# Exercise
For each statement, please say whether it agrees with the book review below, answering yes or no and quoting the exact words that decide it: (a) the reviewer belongs to the group that Whitehead examines; (b) the reviewer says the problem is that more women go to university or have careers; (c) the book has 210 pages.

# Selected text
——————————

National Review, May 5, 2003 by Pia De Solenni

Why There Are No Good Men Left: The Romantic Plight of the New Single Woman, by Barbara Dafoe Whitehead (Broadway, 210 pp., $22.95)

The plight of the modern accomplished woman: She tries to have it all, and too often ends up both alone and unhappy. This book examines the rise of the new single woman who fails in one relationship after another, whose ring finger remains conspicuously bare despite her obvious attempts to win a diamond.

Author Barbara Dafoe Whitehead recounts the stories of various women and their particular difficulties finding Mr. Right. Story after story features a less than desirable specimen of the male human being, but the accounts tend to look outward and not inward. The book never really addresses the underlying practical issue: What are women doing that puts them in the situation they face now? Most of our grandmothers found romance, and were more satisfied as women than the "new single women" -- they had the husbands and families that the women in this book can't seem to acquire. Today's young women can become masters of the universe, but they apparently can't figure out how to meet and marry a good man, something women have been able to do since time immemorial.

Women have changed, in some ways for the worse. (I should mention that I am a member of the cohort Whitehead is examining -- young, educated, single, and with a somewhat successful career -- so I have standing to weigh in on this question.) The problem is not that more women go to university or have careers; in the past, plenty of women managed to do these things -- and also get married and have families. Now, however, being educated and accomplished carries a feminist stigma. Radical feminists didn't understand that there's a way to be educated, intelligent, and accomplished without compromising their identity as women. So they decided to act like men. To be precise, they advocated that women act like men behaving badly.

——————————

# Raw data
First-principles data

FeIr4Rh3 [No. 12] / PET-OMat-S (machine-learned potential) / G_Hill: 141.6 GPa / polycrystalline Young's modulus (Hill): 341.1 GPa / VRH Poisson's ratio: 0.204 / isotropic aggregate VP: 4.776 km s⁻¹ / isotropic aggregate VS: 2.911 km s⁻¹ / ΘD (elastic): 396.4 K
SrBi2HfS6 [No. 146] / MACE-MPA-0 (machine-learned potential) / G_Hill: 14.35 GPa / polycrystalline Young's modulus (Hill): 39.41 GPa / second-order elastic constant C11: 70.04 GPa / second-order elastic constant C12: 49.54 GPa / second-order elastic constant C13: 38.78 GPa / second-order elastic constant C33: 73.22 GPa
Y6P2As3Sb [No. 12] / PET-OMat-S (machine-learned potential) / G_Hill: 46.68 GPa / polycrystalline Young's modulus (Hill): 115.3 GPa / maximum zone-centre vibrational frequency of the computational cell: 259.4 cm^-1 / VRH Poisson's ratio: 0.234 / isotropic aggregate VP: 5.074 km s⁻¹ / isotropic aggregate VS: 2.988 km s⁻¹
SrCaScAg4Ge3 [I212121] / PET-MAD-S 1.6 (machine-learned potential) / G_Hill: 25.12 GPa / polycrystalline Young's modulus (Hill): 66.73 GPa / maximum zone-centre vibrational frequency of the computational cell: 215.9 cm^-1 / E_mix (ref. Ca2ScAg4Ge3 and Sr2ScAg4Ge3, both P-4m2): 3.339 meV/atom / VRH Poisson's ratio: 0.328 / isotropic aggregate VP: 3.959 km s⁻¹
BaMgSnAs2 [No. 36] / PET-OMat-S (machine-learned potential) / G_Hill: 16.38 GPa / polycrystalline Young's modulus (Hill): 41.38 GPa / VRH Poisson's ratio: 0.263 / isotropic aggregate VP: 3.224 km s⁻¹ / isotropic aggregate VS: 1.829 km s⁻¹ / ΘD (elastic): 196.7 K
Zr4Zn2S [No. 12] / PET-OMat-S (machine-learned potential) / G_Hill: 51.93 GPa / polycrystalline Young's modulus (Hill): 134.2 GPa / VRH Poisson's ratio: 0.292 / isotropic aggregate VP: 5.258 km s⁻¹ / isotropic aggregate VS: 2.852 km s⁻¹ / ΘD (elastic): 351.3 K
FeIrB [No. 43] / MACE-MPA-0 (machine-learned potential) / G_Hill: 57.93 GPa / polycrystalline Young's modulus (Hill): 158.7 GPa / VRH Poisson's ratio: 0.369 / isotropic aggregate VP: 4.798 km s⁻¹ / isotropic aggregate VS: 2.183 km s⁻¹ / ΘD (elastic): 321.9 K
LiMg3W2Pd18 [No. 107] / MACE-MPA-0 (machine-learned potential) / G_Hill: 59.93 GPa / polycrystalline Young's modulus (Hill): 156.9 GPa / maximum zone-centre vibrational frequency of the computational cell: 316.1 cm^-1 / E_mix (ref. Mg2WPd9 and Li2WPd9, both P4/mmm): 0.262 meV/atom / VRH Poisson's ratio: 0.309 / isotropic aggregate VP: 4.535 km s⁻¹
Li4Si2SeS5 [No. 8] / PET-OMAD-S (machine-learned potential) / G_Hill: 15.90 GPa / polycrystalline Young's modulus (Hill): 41.58 GPa / maximum zone-centre vibrational frequency of the computational cell: 580.5 cm^-1 / E_mix (ref. Li2SiS3 and Li2SiSe3, both Cmc21): 1.015 meV/atom / VRH Poisson's ratio: 0.307 / isotropic aggregate VP: 5.027 km s⁻¹
Cs2CuAuCl6 [No. 139] / MACE-MPA-0 (machine-learned potential) / G_Hill: 6.62 GPa / polycrystalline Young's modulus (Hill): 17.09 GPa / second-order elastic constant C11: 24.33 GPa / second-order elastic constant C12: 13.04 GPa / second-order elastic constant C13: 4.06 GPa / second-order elastic constant C33: 31.37 GPa
magnesium azide (MgN6) [No. 70] / DFT-r2SCAN (remark: doubtful: the result may have an error that comes from the set-up or the analysis) / G_Hill: 7.98 GPa / polycrystalline Young's modulus (Hill): 20.40 GPa
CdZn6O7 [No. 5] / DFT-PBEsol / G_Hill: 35.08 GPa / polycrystalline Young's modulus (Hill): 97.04 GPa / VRH Poisson's ratio: 0.383
Cs4Se2Te3S [No. 1] / MACE-MPA-0 (machine-learned potential) / G_Hill: 4.36 GPa / polycrystalline Young's modulus (Hill): 11.35 GPa / maximum zone-centre vibrational frequency of the computational cell: 335.0 cm^-1 / E_mix (ref. Cs2SeS2 and Cs2SeTe2, both Cmc21): 5.235 meV/atom / VRH Poisson's ratio: 0.302 / isotropic aggregate VP: 1.958 km s⁻¹
ScIn2AlGaN5 [No. 8] / DFT-r2SCAN / G_Hill: 67.49 GPa / polycrystalline Young's modulus (Hill): 177.8 GPa / E_mix (ref. ScIn2Ga2N5 and ScIn2Al2N5, both Cm): 0.288 meV/atom / VRH Poisson's ratio: 0.317 / isotropic aggregate VP: 6.771 km s⁻¹ / isotropic aggregate VS: 3.502 km s⁻¹
TaNb3N4 [No. 44] / PET-OMAD-S (machine-learned potential) / G_Hill: 191.7 GPa / polycrystalline Young's modulus (Hill): 474.6 GPa / VRH Poisson's ratio: 0.238
CoCu7 [P21/m] / MEAM (force field) / G_Hill: 52.95 GPa / polycrystalline Young's modulus (Hill): 142.3 GPa / VRH Poisson's ratio: 0.344 / isotropic aggregate VP: 5.007 km s⁻¹ / isotropic aggregate VS: 2.442 km s⁻¹ / ΘD (elastic): 359.0 K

——————————

# Reply
(a) Yes: "I am a member of the cohort Whitehead is examining"
(b) No: "The problem is not that more women go to university or have careers"
(c) Yes: "210 pp."